The Virtual Tunnel is running Rocky Linux as its operating system. Cisco Vulnerability Management does not provide client access to the virtual tunnel VM and does not require client iteration other than entering the API key and local network configuration settings in the console prompts. Support will patch the VM as needed.

How does Cisco Vulnerability Management secure data in transit between the virtual tunnel and Cisco Vulnerability Management?

All data is transmitted to Cisco Vulnerability Management through an encrypted OpenVPN tunnel.

How are the API credentials used for the scanners secured both in transit between the virtual tunnel and Cisco Vulnerability Management, and while at rest? Where are the credentials stored?

The API credentials for the scanner are entered and stored in the Connectors page of the UI, not in the VM itself; they are encrypted as part of the Cisco Vulnerability Management platform solution. The API key is entered once when establishing the tunnel and transmitted data to Cisco Vulnerability Management via HTTPS to complete the initial handshake after which the tunnel is established and all future communications occur securely over the tunnel. The API key is not saved and any subsequent reboots of the VM require that the API key is re-entered. 

Since OpenVPN is used, who is responsible for keeping it up-to-date and secure?

Cisco Vulnerability Management is responsible for implementing secure OpenVPN libraries as part of our distributed tunnel solution. 

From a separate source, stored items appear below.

Relaxed structures: Im-3m W(100) on P4/mbm YB4(001)

5 cells of W(100) on 1 of YB4(001), with [012] along [100]; the film is strained by +0.5% and +0.5% in the plane and −0.2% along its normal. The learned potential PET-MAD placed the film on the substrate, for up to three pairs of terminations. DFT then relaxed up to 6 Å on each side of the interface, with the rest of the substrate held and the rest of the film rigid, and the same atoms of each slab alone.

The interface (B48W40Y12), relaxed in r2SCAN+rVV10:
100
Lattice="7.0959 0 0 0 7.0959 0 0 0 35.84" pbc="T T F"
Y 2.237 1.313 6.587
Y 5.781 2.237 6.59
Y 1.307 4.857 6.588
Y 4.856 5.792 6.59
B 3.546 3.547 7.061
B 7.094 7.094 7.06
B 5.862 0.274 8.379
B 4.18 0.632 8.389
B 0.276 1.232 8.377
B 3.822 2.313 8.381
B 0.629 2.913 8.388
B 2.311 3.272 8.377
B 4.78 3.823 8.378
B 6.462 4.178 8.386
B 3.271 4.781 8.376
B 6.82 5.86 8.379
B 2.916 6.463 8.387
B 1.233 6.819 8.379
B 3.547 3.548 9.585
B 0.001 7.094 9.585
Y 2.247 1.298 10.379
Y 5.793 2.245 10.38
Y 1.296 4.843 10.378
Y 4.847 5.796 10.38
B 0.001 0 11.194
B 3.548 3.549 11.193
B 5.857 0.269 12.398
B 4.168 0.62 12.383
B 0.274 1.242 12.397
B 3.811 2.305 12.398
B 0.616 2.933 12.389
B 2.295 3.281 12.395
B 4.788 3.822 12.396
B 6.479 4.166 12.365
B 3.268 4.797 12.386
B 6.833 5.848 12.394
B 2.934 6.481 12.383
B 1.251 6.825 12.389
B 3.531 3.573 13.605
B 0.032 7.093 13.605
Y 5.753 2.263 14.34
Y 2.256 1.28 14.357
Y 1.303 4.839 14.373
Y 4.855 5.768 14.361
B 0.057 0.026 15.263
B 3.526 3.57 15.266
B 6.396 4.248 16.03
B 5.758 0.33 16.145
B 4.152 0.598 16.082
B 3.84 2.228 16.332
B 2.934 6.471 16.257
B 0.112 1.349 16.368
B 0.527 3.025 16.402
B 2.315 3.127 16.38
B 6.692 5.907 16.399
B 4.793 3.784 16.452
B 3.245 4.741 16.511
B 1.257 6.979 16.516
B 1.608 3.838 17.752
B 0.228 6.579 17.88
W 5.149 0.293 18.302
W 6.625 4.454 18.266
W 0.922 1.687 18.4
W 3.722 3.194 18.365
W 2.327 5.928 18.392
W 3.022 0.969 19.941
W 5.875 2.356 19.928
W 4.473 5.261 19.947
W 0.171 6.641 20.046
W 1.607 3.816 20.052
W 5.146 0.27 21.536
W 3.745 3.105 21.538
W 6.569 4.51 21.536
W 0.901 1.68 21.558
W 2.333 5.953 21.554
W 3.026 0.975 23.113
W 5.87 2.394 23.107
W 1.613 3.812 23.13
W 4.442 5.228 23.112
W 0.184 6.647 23.123
W 5.156 0.263 24.705
W 0.899 1.682 24.705
W 3.737 3.101 24.705
W 6.575 4.52 24.705
W 2.318 5.939 24.705
W 3.028 0.973 26.241
W 5.866 2.392 26.241
W 1.609 3.811 26.241
W 4.447 5.23 26.241
W 0.19 6.649 26.241
W 5.159 0.264 27.89
W 0.901 1.683 27.89
W 3.74 3.102 27.89
W 6.578 4.521 27.89
W 2.321 5.941 27.89
W 3.034 0.971 29.273
W 5.872 2.39 29.273
W 1.615 3.809 29.273
W 4.453 5.229 29.273
W 0.196 6.648 29.273

The strained slab of Im-3m W(100) alone (W40), relaxed in r2SCAN+rVV10:
40
Lattice="7.0959 0 0 0 7.0959 0 0 0 24" pbc="T T F"
W 5.086 0.391 6.578
W 1.105 1.814 6.635
W 4.173 3.102 6.579
W 6.552 4.71 6.589
W 2.679 5.918 6.597
W 1.789 3.895 8.002
W 0.387 6.747 7.983
W 3.162 1.061 8.058
W 6.107 2.475 8.054
W 4.625 5.316 8.093
W 5.343 0.346 9.653
W 1.085 1.77 9.69
W 3.929 3.189 9.657
W 6.775 4.61 9.667
W 2.492 6.032 9.674
W 3.209 1.052 11.212
W 6.061 2.487 11.211
W 1.798 3.895 11.213
W 4.632 5.317 11.216
W 0.373 6.742 11.211
W 5.343 0.352 12.817
W 1.086 1.771 12.817
W 3.924 3.19 12.817
W 6.763 4.609 12.817
W 2.505 6.028 12.817
W 3.215 1.062 14.353
W 6.053 2.481 14.353
W 1.796 3.9 14.353
W 4.634 5.319 14.353
W 0.377 6.739 14.353
W 5.346 0.353 16.003
W 1.089 1.772 16.003
W 3.927 3.191 16.003
W 6.765 4.61 16.003
W 2.508 6.03 16.003
W 3.221 1.06 17.385
W 6.06 2.479 17.385
W 1.802 3.899 17.385
W 4.64 5.318 17.385
W 0.383 6.737 17.385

Is the virtual tunnel backed up in the cloud? Can my organization create a backup?

Cisco Vulnerability Management does not back up the virtual tunnel VM because it resides in your organization's own environment. One instance of the virtual tunnel is supported and can be running and connected at a given time. The connector settings or authentication information is saved in the Cisco Vulnerability Management UI, not in the virtual tunnel VM so it can easily be replaced with a fresh image by following the console configuration instructions.

What happens when I need to reboot my virtual tunnel?

The setup prompt appears when the VM is rebooted and requires manual configuration. There may be options at the hypervisor level to restrict console access to the VM but the setup menu must be accessible as that this the only way the VM can be configured with the API and local network configuration information.

A reboot also triggers any pending kernel patching.

How do packages get updated on the VM?

Packages are updated automatically every week.

Can I scan the virtual tunnel for vulnerabilities?

You can use a local service account for authenticated security scans. This local service account is included with the image and can be initialized with a password by performing option 5 in the console menu.

What virtual hardware version does the virtual tunnel use?

The virtual tunnel OVA uses virtual hardware version 13 and runs on ESXi version 6.5 and above.

What are the hardware requirements?

The recommended requirements are: 1 core/CPU, 2GB RAM, 10GB HDD.